Turning Back the Clock
Janice Rogers Brown is Bush's judge from Pluto. She is so completely befuddled about history and politics that, as Mark Schmitt points out, she equates "the Revolutions of 1917 and 1937"—Franklin Roosevelt is our American Lenin, both were dangerous socialists. But it gets worse. In her speech to the Institute of Justice in 2000, she throws around poorly understood ideas like positivism and natural rights, but what she clearly means is simply that she supports the most radical interpretation of property rights—no government regulation of the right to do what you want with your own property, perhaps even to the point that paying taxes would not be required.
Brown is so out of touch with reality that she blames everything that's gone wrong in the last 500 years on the Enlightenment. Mark A. R. Kleiman calls her speech a "manifesto for right-wing judicial activism" and wonders what Bush (or Rove) was smoking when he nominated her. Schmitt says she is so bad, so unacceptable to most Republicans (if they only knew), that the Democrats would do well to shift the spotlight from the Nuclear Option to the specifics of Brown and her qualifications.

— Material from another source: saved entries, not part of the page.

First-principles data

| Crystal | Symmetry | System | experiment | Method | Remark | Result |
|---|---|---|---|---|---|---|
| Sr3NiPtO6 | R-3c | neutral F_i defect, cell size N_atoms = 44 | - | PBE0-1/3 | - | theoretical maximum bandgap in the neighbourhood of the Fermi energy 3.298 eV; theoretical energy gap between occupied and unoccupied states 1.623 eV; total magnetic moment per cell 9 μ_B; largest on-site spin moment 1.770 μ_B |
| double perovskite Sr2AlTaO6 | - | S_O defect, S doping level: 16.7% | - | r2SCAN+D3(BJ)-ATM | - | theoretical maximum bandgap in the neighbourhood of the Fermi energy 4.006 eV; theoretical energy gap between occupied and unoccupied states 4.006 eV |
| In2GaAlSe6 | C2/c | (001) surface, 5.3 Å film | - | r2SCAN+D4+SOC | doubtful: it includes the strain energy of another functional's geometry | surface formation energy 0.2 J m⁻² |
| (100)-oriented K2PtAs2 surface | Cmcm | 6.3 Å thick film | - | PBEsol | - | conduction band minimum below the vacuum level 1.3 eV |
| K2SrCr2O8 | R-3m | neutral Cr vacancy, 26-atom cell | - | r2SCAN | doubtful: the cell's symmetry or starting geometry may have kept it from a lower structure | mean outward relaxation of the nearest neighbours around the defect -0.352 Å; maximum change in position of a host atom 0.366 Å |
| (100)-oriented LaPtAlSi2 surface | I4mm | 8.7 Å thick film | - | rev-vdW-DF2 | doubtful: it includes the strain energy of another functional's geometry | surface formation energy 1.2 J m⁻² |
| K2OsBr6 | Fm-3m | - | - | r2SCAN+SOC | - | density of states within about 0.4 eV of the Fermi energy 0.299 states/eV per atom; largest on-site spin moment 1.341 μ_B; maximum absolute local orbital moment 0.415 μ_B |
| BaMg8Al4 | I4/mmm | Cd substituting for Mg (10-fold site), 1 in 32 | - | HSE06 | - | density of states within about 0.4 eV of the Fermi energy 0.328 states/eV per atom |
| Cd4HgSTe4 | R3m | - | - | LDA | doubtful: it includes the strain energy of another functional's geometry | formation energy -0.3 eV atom⁻¹ |
| (100)-oriented CrB-type ZrSi surface | - | 7.5 Å thick film | - | HSE06 | - | work function φ 4.0 eV |
| Ga2SSeTe | Cc | Br substituting for Se, 1 in 6 | - | r2SCAN | - | a-axis lattice constant 12.06 Å; lattice parameter b 6.910 Å; lattice parameter c 7.774 Å; average distance from the dopant site to its 3 nearest neighbors 2.660 Å; relative change in mean atomic volume 1.639 % |
| ZnCd2HgTe4 | P-42m | - | - | N12-SX | - | theoretical energy gap 1.1 eV |
| Ta6WMo | I4/mmm | (100) surface, 6.9 Å film | - | r2SCAN+SOC | doubtful: it includes the strain energy of another functional's geometry | surface formation energy 2.8 J m⁻² |
| Ag2MnSnS4 | I-4 | - | Ag2MnSnS4 (monoclinic): band gap 2.0 eV | evGW@r2SCAN | - | theoretical maximum bandgap in the neighbourhood of the Fermi energy 1.584 eV; theoretical energy gap between occupied and unoccupied states 1.584 eV |
| CrPd3Cu3 | P6_3/m | - | - | PBEsol | not the ground state | lowest Γ-point phonon frequency excluding acoustic modes (imaginary reported as negative) 99.20 1/cm |
| In2PAs | Cm | (010) surface, 8.5 Å film | - | r2SCAN+D3(BJ)-ATM | doubtful: it includes the strain energy of another functional's geometry | surface formation energy 0.7 J m⁻² |
| (010)-oriented Cd3SSe2 surface | Cc | 12.7 Å thick film | - | HSE06 | - | ionization potential 6.3 eV |
| MgNb2Ir2 | P4/mbm | (100) surface, 3.8 Å film | - | HSE06 | - | density of states within about 0.2 eV of the Fermi energy 0.921 states/eV per atom |
| Cu2CdGeS4 | I-42m | neutral Cu-on-Cd antisite, 32-atom cell | undoped Cu2CdGeS4 (orthorhombic wurtzite-like, Pmn21): band gap 2.05 eV (quoted from earlier experiment) | HSE06 | - | theoretical maximum bandgap in the neighbourhood of the Fermi energy 1.556 eV; theoretical energy gap between occupied and unoccupied states 0.000 eV |
| TiRh5 | Cmmm | (100) surface, 7.6 Å film | - | r2SCAN | - | density of states within about 0.2 eV of the Fermi energy 1.264 states/eV per atom |
| (10-11)-oriented Pt4Ag surface | R-3m | 9.5 Å thick film | - | HSE06 | - | theoretical energy gap 0.0 eV |
| Y2Cu6Al | P-3m1 | - | - | r2SCAN | - | density of states within about 0.4 eV of the Fermi energy 0.462 states/eV per atom |
| Sc8C2BiPb3 | Amm2 | - | - | PET-OMat-S (machine-learned potential) | - | volume 22 Å^3/atom |
| (001)-oriented In2SnO5 surface | Cmcm | 10.5 Å thick film | - | r2SCAN | - | conduction band minimum below the vacuum level 5.3 eV |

It sounds like a good idea. The Bushites are turning back the clock so far that they'll soon have to start using an hourglass or a sundial to keep time. At first it seemed that Eisenhower's pre-hippie fifties would be far enough back, until the Social Security attack made it clear that Harding's twenties would be better. Unfortunately, that would still leave some of Teddy Roosevelt's Progressive laws in place, so the eighteen-nineties might do, though some of the Southern Republicans still remained nostalgic for the years before the Civil War. Well, it turns out that's not good enough. Somewhere there is a Golden Age. Before the Enlightenment perhaps? Before the Renaissance?
The Neolithic, that's the ticket! In those comfortable caves, we'll be able to count on the unfettered reign of natural law. You gather, I'll hunt, so happy we'll be.